The temporary restraining order follows closely the language of the Hot Cargo Act (Lab. Code, §§ 1131-1136) which was considered and found invalid in In re Blaney, 30 Cal.2d 643 [184 P.2d 892],

The additional contention is made that the defendants and petitioners were engaging in their labor activity for an unlawful purpose, namely, to compel the employer-plaintiff to sign a closed-shop contract when it was engaged in interstate commerce, and defendants do not represent a majority of plaintiff’s employees; that they are making a demand for a closed shop which would be unlawful under the National Labor Relations Act. (49 Stats. 449 ; 29 U.S.C.A. 151 et seq.) (See Park & T. I. Corp. v.

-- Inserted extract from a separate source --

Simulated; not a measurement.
{"formula": "Ag2AuGa8", "space_group": "C2/m", "property": "relaxed structure and formation energy", "method": {"name": "r²SCAN", "program": "dft", "known_error": "On alloys and other crystals with few anions or none in our tests, it missed measured formation enthalpies by 0.05 eV per atom and volumes by 1.5% on average. Its competing phases and elements may have used any of our builds. Put on one zero, their energies agreed within 0.13 meV per atom in nine of ten, but about one magnetic run in fifty ended in another state."}, "notes": ["DFT took every step of the relaxation. No distortion of lower symmetry was looked for, except any that an order of spins or orbitals brings, so the crystal may be unstable against one.", "The values with spin–orbit coupling rest on a further run, with no atom moved. All the others leave it out.", "The hull is built from a list of measured and predicted phases of these elements, in the same method. Most of those were relaxed by a learned potential and then loosely by DFT, which in a few left the potential's cell as it was.", "In our tests the cohesive energies of 22 transition metals missed by 0.4 eV per atom on average, and a compound carries its elements' errors in proportion.", "The states at the Fermi level are averaged over about 0.1 eV.", "A label such as Ga1 counts that element's sites, in the structure's order.", "The formation energy is relative to fcc Ag, fcc Au and α-Ga.", "Our list of phases has no other structure of this formula, so none was compared."], "caution": "Some of these results are doubtful; see the notes after them.", "values": {"formation_energy_eV_per_atom": 0.041, "energy_above_hull_meV_per_atom": 105, "cohesive_energy_eV_per_atom": 2.86, "band_gap_eV": 0.0, "states_at_fermi_level_per_eV_per_atom": 0.29, "unenhanced_sommerfeld_coefficient_mJ_per_K2_per_mol_of_atoms": 0.69, "density_g_per_cm3": 7.9, "volume_Å3_per_atom": 18.55, "magnetic_order": "none", "formation_energy_with_spin_orbit_eV_per_atom": 0.036, "band_gap_with_spin_orbit_eV": 0.0, "states_at_fermi_level_with_spin_orbit_per_eV_per_atom": 0.29, "dimensions_of_bonding": 3, "is_polar": false, "nearest_neighbours_Å": {"Ga–Ga": 2.58, "Au–Ga": 2.61, "Ag–Ga": 2.75}, "neighbours": {"Ag": "10 Ga at 2.75 to 3.10 Å and 1 Ag at 2.85 Å", "Au": "8 Ga (2 at 2.61, 4 at 2.64 and 2 at 2.79 Å)", "Ga1": "1 Au at 2.61 Å, 4 Ag (2 at 2.75 and 2 at 3.08 Å) and 5 Ga at 2.76 to 3.21 Å", "Ga2": "7 Ga (4 at 2.64 to 2.71 and 3 at 3.14 to 3.15 Å), 1 Au at 2.79 Å and 2 Ag at 2.82 Å", "Ga3": "7 Ga (5 at 2.58 to 2.81 and 2 at 3.21 Å) and 3 Ag (1 at 2.77 and 2 at 3.10 Å)", "Ga4": "5 Ga (4 at 2.64 to 2.71 and 1 at 3.09 Å), 2 Au at 2.64 Å and 1 Ag at 3.00 Å"}, "lowest_mixture_of_other_formulas": [{"formula": "Ga", "share_of_atoms": 0.485}, {"formula": "AuGa2", "space_group": "Fm-3m", "share_of_atoms": 0.273, "formation_energy_eV_per_atom": -0.225, "structure_is_from": "the Materials Project"}, {"formula": "Ag3Ga", "space_group": "R3", "share_of_atoms": 0.242, "formation_energy_eV_per_atom": -0.014, "structure_is_by_analogy": true}], "energy_above_that_mixture_meV_per_atom": 105, "lower_form_from_a_second_start": {"space_group": "Immm", "cell": {"a": 4.001, "b": 6.408, "c": 15.874}, "sites": [["Ag", "4i", 0, 0, 0.3542], ["Au", "2a", 0, 0, 0], ["Ga", "4h", 0, 0.2208, 0.5], ["Ga", "4j", 0.5, 0, 0.2288], ["Ga", "8l", 0, 0.2082, 0.1432]]}}, "structure": {"cell": {"a": 13.646, "b": 4.289, "c": 7.312, "beta": 107.48}, "sites": [["Ag", "4i", 0.3965, 0, 0.3796], ["Au", "2a", 0, 0, 0], ["Ga", "4i", 0.0576, 0, 0.3737], ["Ga", "4i", 0.1746, 0, 0.8753], ["Ga", "4i", 0.2643, 0, 0.6023], ["Ga", "4i", 0.3823, 0, -0.0376]], "relaxed_in": "r²SCAN", "before_relaxation": {"source": "a calculated one from the Alexandria database", "space_group": "C2/m", "cell": {"a": 15.183, "b": 4.492, "c": 6.82, "beta": 114.52}, "sites": [["Ag", "4i", 0.3303, 0, 0.3347], ["Au", "2a", 0, 0, 0], ["Ga", "4i", 0.0768, 0, 0.4447], ["Ga", "4i", 0.1722, 0, 0.9501], ["Ga", "4i", 0.3009, 0, 0.7054], ["Ga", "4i", 0.4733, 0, 0.1925]]}}, "notes_on_the_results": {"notes": ["The crystal's relaxation moved far from the starting structure.", "Started from a learned potential's guess instead, DFT relaxes the crystal into another form, with space group Immm and 18.50 Å³ per atom, which is 8 meV per atom lower, and which the energy above the hull doesn't count.", "Neighbours in that form: Ag has 8 Ga (2 at 2.71, 4 at 2.74 and 2 at 2.82 Å). Au has 8 Ga (4 at 2.64 and 4 at 2.68 Å) [distorted cube]. Ga1 has 2 Au at 2.68 Å, 2 Ag at 2.71 Å and 5 Ga (1 at 2.83 and 4 at 3.06 Å). Ga2 has 6 Ga at 2.76 Å and 2 Ag at 2.82 Å. Ga3 has 1 Au at 2.64 Å, 6 Ga (1 at 2.67, 3 at 2.76 and 2 at 3.06 Å) and 2 Ag at 2.74 Å.", "The other values and the later notes are of the crystal, and not of that form.", "No moments survive from a start with parallel spins."]}, "run_times": {"relaxation_and_ground_state": ["The learned potential PET-MAD, first guess at the structure, which DFT may not use (11 atoms): 17 s on 4 vCPUs (Intel Xeon).", "r²SCAN single point, 4 runs (11 atoms): from 10 s (200 k-points, light settings) to 31 s (160 k-points, light settings) on 4 vCPUs (Intel Xeon), summing to 66 s.", "r²SCAN single point, 3 runs (11 atoms): from 12 s (200 k-points, spin-polarised, light settings) to 28 s (525 k-points) on 16 vCPUs (Intel Xeon), summing to 56 s.", "r²SCAN relaxation, 7 runs (11 atoms): from 16 s (64 k-points, 12 steps) to 68 s (200 k-points, 16 steps) on 16 vCPUs (Intel Xeon), summing to 3.9 min.", "r²SCAN single point with band energies (11 atoms, 225 k-points, bands at 333 k-points): 30 s on 16 vCPUs (Intel Xeon).", "r²SCAN single point with density of states (11 atoms, 108 k-points, 864-point k-mesh for the density of states): 21 s on 16 vCPUs (Intel Xeon).", "r²SCAN+SOC single point with density of states (11 atoms, 108 k-points, 864-point k-mesh for the density of states): 62 s on 16 vCPUs (Intel Xeon).", "Together these used 1.9 vCPU-hours."]}}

9.998], [1.873, 2.731, 11.689], [-7.728, 9.764, 11.652], [-6.034, 8.078, 11.686], [0.177, 4.379, 11.798], [-4.326, 4.951, 12.276], [-7.558, 5.556, 12.322], [-1.197, 7.487, 12.395], [-2.036, 1.538, 12.387], [-3.884, 8.131, 12.454], [-10.702, 6.262, 12.546], [-0.225, 2.62, 13.782], [-5.499, 9.989, 13.828], [-6.268, 3.829, 13.867], [-5.868, 6.888, 13.835], [-3.32, 3.227, 13.871], [0.164, 5.741, 13.856], [-8.941, 7.535, 13.875], [3.215, 5.095, 13.89], [-2.838, 6.296, 13.915], [-1.559, 4.461, 14.554], [1.504, 3.861, 14.543], [-4.133, 8.134, 14.554], [-1.986, 1.391, 14.553], [-7.646, 5.68, 14.57], [-7.207, 8.759, 14.551], [-1.098, 7.544, 14.579], [-4.584, 5.079, 14.587], [-10.698, 6.309, 14.589], [-0.026, 4.159, 15.402], [-8.733, 9.078, 15.417], [-5.676, 8.443, 15.406], [-9.163, 5.994, 15.421], [-6.117, 5.373, 15.428], [-0.467, 1.091, 15.423], [-3.499, 1.701, 15.44], [-3.062, 4.76, 15.448], [-2.621, 7.84, 15.447], [-7.854, 4.143, 16.28], [-6.982, 10.303, 16.286], [1.282, 2.315, 16.283], [-1.751, 2.927, 16.294], [1.705, 5.397, 16.301], [-7.406, 7.218, 16.296], [-4.802, 3.532, 16.307], [-4.373, 6.624, 16.304], [-1.321, 5.992, 16.313], [-0.453, 1.077, 17.15], [-8.729, 9.083, 17.152], [-9.166, 5.996, 17.152], [-3.501, 1.691, 17.161], [-0.017, 4.151, 17.148], [-2.63, 7.847, 17.169], [-3.067, 4.762, 17.171], [-5.677, 8.466, 17.147], [-6.117, 5.38, 17.158], [-1.975, 1.383, 17.996], [1.508, 3.845, 17.99], [-10.691, 6.311, 17.987], [-1.105, 7.542, 18.002], [-1.538, 4.456, 17.999], [-4.157, 8.16, 17.997], [-4.594, 5.074, 18.001], [-7.204, 8.771, 17.989], [-7.642, 5.688, 17.992], [0.204, 5.69, 18.857], [-0.236, 2.615, 18.857], [3.253, 5.076, 18.856], [-2.847, 6.304, 18.866], [-3.279, 3.224, 18.865], [-5.903, 6.926, 18.858], [-6.334, 3.843, 18.865], [-8.948, 7.545, 18.851], [-9.383, 4.458, 18.857], [-1.977, 1.381, 19.712], [1.509, 3.844, 19.709], [-10.689, 6.31, 19.707], [-1.107, 7.539, 19.716], [-1.538, 4.458, 19.715], [-4.159, 8.155, 19.715], [-4.593, 5.076, 19.717], [-7.204, 8.776, 19.711], [-7.641, 5.69, 19.712], [-3.502, 1.685, 20.548], [-0.014, 4.153, 20.548], [-0.45, 1.073, 20.547], [-2.634, 7.847, 20.551], [-3.066, 4.764, 20.55], [-5.682, 8.465, 20.552], [-6.118, 5.384, 20.55], [-8.728, 9.082, 20.546], [-9.165, 6.003, 20.547], [-1.325, 5.997, 21.401], [-1.755, 2.917, 21.4], [1.73, 5.384, 21.4], [-4.376, 6.616, 21.401], [-4.81, 3.532, 21.402], [-7.423, 7.236, 21.4], [-7.86, 4.15, 21.405], [1.29, 2.308, 21.398], [-6.988, 10.319, 21.395], [-3.502, 1.688, 22.265], [-0.015, 4.152, 22.267], [-0.449, 1.078, 22.266], [-2.634, 7.844, 22.268], [-3.068, 4.76, 22.268], [-5.681, 8.466, 22.272], [-6.12, 5.381, 22.268], [-8.726, 9.087, 22.266], [-9.164, 6.004, 22.266], [-1.106, 7.535, 23.099], [-1.542, 4.453, 23.102], [-1.977, 1.384, 23.102], [-4.157, 8.152, 23.107], [-4.597, 5.068, 23.101], [-7.204, 8.78, 23.108], [-7.643, 5.692, 23.105], [1.51, 3.85, 23.102], [-10.685, 6.317, 23.101]]}}], "notes_on_the_results": {"notes": ["the search could add or remove atoms at the chemical potentials given, as if from a reservoir, and the interface energy includes what that gained; had the two crystals been their only source, with pure elements left over, the same cells would give 2.62 J/m², or less if those elements reacted in turn"]}, "run_times": ["structure search with the learned potential PET-MAD, 6 runs (240 to 252 atoms): 1,024 to 1,501 s each on 16 vCPUs (AMD EPYC).", "r²SCAN relaxation in our DFT code, 3 runs (246 to 252 atoms): 210 to 668 s each on 16 vCPUs (AMD EPYC, Intel Xeon).", "r²SCAN single point in our DFT code (250 atoms): 746 s on 60 vCPUs (Intel Xeon).", "r²SCAN single point in our DFT code (246 atoms): 346 s on 16 vCPUs (Intel Xeon).", "r²SCAN single point in our DFT code (252 atoms): 162 s on 60 vCPUs (Intel Xeon)."]}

International etc. of Teamsters, 27 Cal.2d 599 [165 P.2d 891, 162 A.L.R. 1426].) But here the restraining order did not forbid the making of such demand or engaging in the labor activity for such purpose. This court pointed out in Park & T. I. Corp. v. International etc. of Teamsters, supra, that the injunction should be limited to a restraint on the unlawful demand.

For the foregoing reasons the judgments and orders of commitment in each of the above entitled cases are annulled and the petitioners are discharged.

*441Gibson, C. J., Traynor, J., and Schauer, J., concurred.

Edmonds, J., and Spence, J., concurred in the judgment.






Dissenting Opinion

SHENK, J.

I dissent for the reasons stated in the concurring and dissenting opinion of Mr. Justice Edmonds in Park & T. I. Corp. v. International etc. of Teamsters, 27 Cal.2d 599, at page 615 [165 P.2d 891, 162 A.L.R. 1426], and for the additional reasons stated in my dissenting opinion in In re Blaney, 30 Cal.2d 643 at page 661 [184 P.2d 892].

Respondent’s petition for a rehearing was denied March 4, 1948. Shenk, J., voted for a rehearing.